_ACTIVITY:_
Print the records below from the first line through the line containing "Be & P63/mmc", both included, word for word.
LISTED ENTRIES section start
Calculated properties

compound & space group & case & method & remark & result & experimental value \\
\hline
BaRhAg2 & R-3m & - & DFT-PBEsol & - & elastic constant C13 17.09 GPa; elastic constant C33 84.19 GPa; elastic constant C44 8.78 GPa; Drude plasma energy ħω_p averaged over directions 3.877 eV; free-carrier plasma energy in the ab plane 4.415 eV; unscreened plasma frequency along c 2.474 eV & - \\
Be & P63/mmc & - & DFT (r2SCAN) & - & calculated band gap 0.00 eV & band gap = 0 eV (a metal, no gap) \\
monoclinic CsLiMgS₂ & #12 & - & DFT (LDA) & - & cell volume per atom 23.6 Å^3/atom & - \\
trigonal ordered Ge₀.₅SiSn₀.₅C & #156 & [1-100]–[11-20] shear strain: +3.6% & HSE12s & - & calculated band gap 0.00 eV & - \\
tetragonal F₅GaIn₂ & #107 & -1% [110] uniaxial strain & rVV10 & - & cell volume per atom 19.9 Å^3/atom & - \\
Zr4CuZn & P4/mmm & - & DFT (r2SCAN) & without LO-TO splitting & highest phonon wavenumber at q = 0 (without LO–TO splitting) 208 cm⁻¹ & - \\
rhombohedral ordered HgSe₀.₅Te₀.₅ & #160 & - & sX-LDA & - & calculated band gap 0.00 eV & - \\
orthorhombic AgAu₃Te₂Y₄ & #44 & - & DFT (r2SCAN) & - & vL (polycrystal) 3.304 km s⁻¹; polycrystalline transverse sound velocity 1.363 km s⁻¹; Debye temperature from elastic constants 153.7 K & - \\
rhombohedral Pb₃S₃Te₂Zn₂ & #160 & lattice fixed to that of Pb₃Cd₂S₃Te₂ & BEEF-vdW & doubtful: the cells may differ in a second way, such as a distortion that only some of them made, so their differences needn't come from the stated change & calculated band gap 0.27 eV & - \\
tetragonal Na₂SiTe₄Zn & #82 & - & r²SCAN+rVV10 & - & ΔEf -0.59 eV per atom & - \\
B19 IrW & #51 & (100) biaxial strain, ε∥ = +1.5%, ε⊥ = 0 & WC & - & electronic DOS in a window of about ±0.2 eV centered on the Fermi energy 0.648 states/eV per atom; average vF 5.525 10⁵ m/s & - \\
tetragonal Al₂InLaSi & #107 & - & DFT (r2SCAN) & - & ρλ product along [001] 15.59 10⁻¹⁶ Ω m² & - \\
orthorhombic ordered MgNi₂As₀.₅P₁.₅ & #38 & - & DFT (r2SCAN) & - & lowest ω_opt(Γ) (< 0 if imaginary) 79.55 cm⁻¹ & - \\
orthorhombic AlLaZn & #46 & - & vdW-DF2 & - & electronic DOS in a window of about ±0.2 eV centered on the Fermi energy 0.465 states/eV per atom & - \\
fluorite-type PtAl2 & Fm-3m & - & MACE-MPA-0 (machine-learned potential) & - & cell volume per atom 17.4 Å^3/atom & volume = 17.20 Å³/atom (diffraction) \\
TiFeO3 & R3c & - & rVV10 & - & magnetization M 0.00 Bohr magnetons per atom & - \\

DFT results

Calculations on monoclinic Y2Mn2Ga2Ge in C2/m, no. 12 with PET-OMat-S (machine-learned potential) (remark: without LO-TO splitting) yield a highest phonon wavenumber at q = 0 (without LO–TO splitting) of 311 1/cm.

Calculations on trigonal InGaAlP3 in P3m1, no. 156 (in the InGaAlAs3 lattice) with DFT (r2SCAN) (remark: without LO-TO splitting) yield a highest phonon wavenumber at q = 0 (without LO–TO splitting) of 387 1/cm.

First-principles data

a-InGaZnO4 cooled at a rate of 3 × 10¹² K/s, O atom (bonded to 3 In; 3.09 Å from the defect) at an O vacancy holding one H (charge -1; as H on metal; the missing O was bonded to 1 In and 2 Ga; nearest metals Ga at 1.6 Å, In at 1.6 Å, Ga at 2.2 Å, In at 3.1 Å and Ga at 3.6 Å); r²SCAN (remark: not checked against measurements; a learned potential made the glass; metals trap two of the electrons, and in HSE06 such forms are almost never as stable as charge +1; without the cell's charged background, about 0.2 eV higher per unit of positive charge; with the core hole its sign may differ); ΔEB(O 1s, initial state) with respect to the pristine-film O average -0.48 eV; initial-state O 1s core-level shift (CLS) from the same atom's binding energy in the pristine structure -0.07 eV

Calculated properties

1. CdHgS2 (R3m): r²SCAN (remark: without LO-TO splitting) highest Γ-point phonon frequency 291 1/cm
2. MnCoRuSn (Pmmm): MACE-MPA-0 (machine-learned potential) Γ-point frequency of the computational cell's topmost phonon branch 261.8 1/cm, MnCo2Sn–MnRu2Sn mixing energy (P4/mmm endmembers as reference) 32.56 meV/atom
3. ordered CuSn0.5Si0.5P2 (I-4): r2SCAN+D3(BJ) density of states N(E) averaged over approximately EF ± 0.2 eV 0.474 states/eV per atom
4. MoV2TaC4 (R3m): GGA-PBEsol lowest optical phonon frequency at Γ (imaginary shown as negative) 88.90 1/cm
5. FrK2F3 (P-3m1), +2.4% uniaxial strain along [0001], other dimensions held: GGA-PBEsol ε(0) 8.9
6. ordered GaP0.2As0.2Sb0.6 (R3m), (10-10) in-plane biaxial strain of +1.6%: PET-OMAD-S (machine-learned potential) cell volume per atom 26.1 Å^3/atom
7. ordered In0.25Al0.75As0.25Sb0.75 (R3m): GGA-PBEsol bulk modulus B0 54 GPa
8. ZrSn2O6 (P-31m): LDA+U bulk modulus B0 195 GPa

Calculated properties

According to HSE06, Mg6ZnSi (space group Pm-3) has a volume of 20.0 Å³ per atom.

At the SOGGA level, CdHg2S3 (space group Cc) (remark: doubtful: it includes the strain energy of another functional's geometry) shows a formation energy of -0.30 eV per atom.

At the r²SCAN+rVV10+SOC level, Ta3Mn3Ir3Al2Tl (space group Imm2) ((001)-plane biaxial strain: -2.25%) shows a volume of 14.2 Å³ per atom.

According to PET-OMat-S (machine-learned potential), Ag2InSnSb2 (space group R3m) (ε_[0001] = -1.5%, uniaxial) has a volume of 26.4 Å³ per atom.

Computed values

Calculations on Imma Zn2SnO4(010) [spinel (110)] on R3m GeTe(11-20) with r2SCAN+rVV10 yield a work of separation W_sep of 1.40 J m-2, a shortest nearest-neighbor distance across the interface of 1.91 angstrom and an interface dipole of -0.50 eV.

Calculated properties

AgCuAu (space group I4mm) (at 16 GPa) was studied in MACE-MPA-0 (machine-learned potential), where its volume equals 14 Å^3/atom.

In the lab, TiBr4 (Pa-3) shows a volume of 35.67 Å³/atom (diffraction). Within PBE+D3(BJ), monoclinic TiBr4 (titanium(IV) bromide) (space group C2/c) is found to have a volume of 29 Å^3/atom.

rhombohedral ScYO3 (space group R3c) was studied in MACE-MPA-0+D3(BJ) (machine-learned potential), where its volume equals 13 Å^3/atom.

trigonal ordered GaTe0.25Se0.5S0.25 (space group P3m1) was studied in RPBE+D3, where its volume equals 26 Å^3/atom.

Within CHGNet 0.3.0 (machine-learned potential), In2TeS (space group Ama2) is found to have a volume of 34 Å^3/atom.

Within PET-OMat-S (machine-learned potential), orthorhombic HfSnO4 (space group Cmmm) is found to have a volume of 13 Å^3/atom.

orthorhombic ZrVN2 (space group Pmmn) was studied in DFT (PBE), where its volume equals 11 Å^3/atom.

In the lab, unstrained TaSi2 (P6422) shows a volume of 14.47 Å³/atom (diffraction). C40 tantalum disilicide (space group P6_422) (-2.25% biaxial strain in the (11-20) plane) was studied in MACE-MPA-0 (machine-learned potential), where its volume equals 14 Å^3/atom.

Experiment gives Fe (Im-3m) a volume of 11.77 Å³/atom (300 K, diffraction). bcc elemental iron was studied in RPBE, where its volume equals 12 Å^3/atom.

tetragonal ordered Sc0.6In0.4N (space group I4/mmm) (+0.5% biaxial strain in the (001) plane) was studied in RPBE, where its volume equals 13 Å^3/atom.

Within DFT (PBE), cubic La2FeTiS6 (space group Fm-3m) is found to have a volume of 20 Å^3/atom.

monoclinic Pt7NiGe3Si5 (space group Pm) (+2.4% biaxial strain in the (001) plane) was studied in MACE-MPA-0 (machine-learned potential), where its volume equals 16 Å^3/atom.

Within PBE+D3(BJ), rhombohedral TiReS2Se2 (space group R3m) is found to have a volume of 19 Å^3/atom.

Within DFT (PBE), orthorhombic LiAgCu (space group Imma) is found to have a volume of 17 Å^3/atom.

tetragonal ordered InP0.5As0.5 (space group P-4m2) (+1% uniaxial strain along [100]) was studied in PBE+D3(BJ), where its volume equals 27 Å^3/atom.

cubic K2MnF6 (dipotassium hexafluoromanganate) (space group Fm-3m) was studied in DFT (PBEsol), where its volume equals 15 Å^3/atom.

Calculated properties

crystal; case; theory; remark; C_Q (e²qQ/h) of ¹⁷O [MHz]; asymmetry η_Q of the quadrupole coupling tensor
amorphous InGaZnO₄ cooled from the melt at 3 K/ps; "O atom (of a hydroxyl; neighbours In at 2.11 Å (which has 6 O), In at 2.14 Å (6 O); H at 0.980 Å; 0.98 Å from the defect) at interstitial H (charge +1; as a hydroxyl; nearest metals In at 2.6 Å, Zn at 2.6 Å, In at 2.6 Å, Ga at 2.7 Å and Zn at 2.9 Å)"; r2SCAN; "such values missed their lab check; a learned potential made the glass; includes a lasting rearrangement of the glass; the sign means little, as η is near 1"; 6.59; 0.76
LISTED ENTRIES section end
_ANSWER TO THE PROBLEM:_
Calculated properties

compound & space group & case & method & remark & result & experimental value \\
\hline
BaRhAg2 & R-3m & - & DFT-PBEsol & - & elastic constant C13 17.09 GPa; elastic constant C33 84.19 GPa; elastic constant C44 8.78 GPa; Drude plasma energy ħω_p averaged over directions 3.877 eV; free-carrier plasma energy in the ab plane 4.415 eV; unscreened plasma frequency along c 2.474 eV & - \\
Be & P63/mmc & - & DFT (r2SCAN) & - & calculated band gap 0.00 eV & band gap = 0 eV (a metal, no gap) \\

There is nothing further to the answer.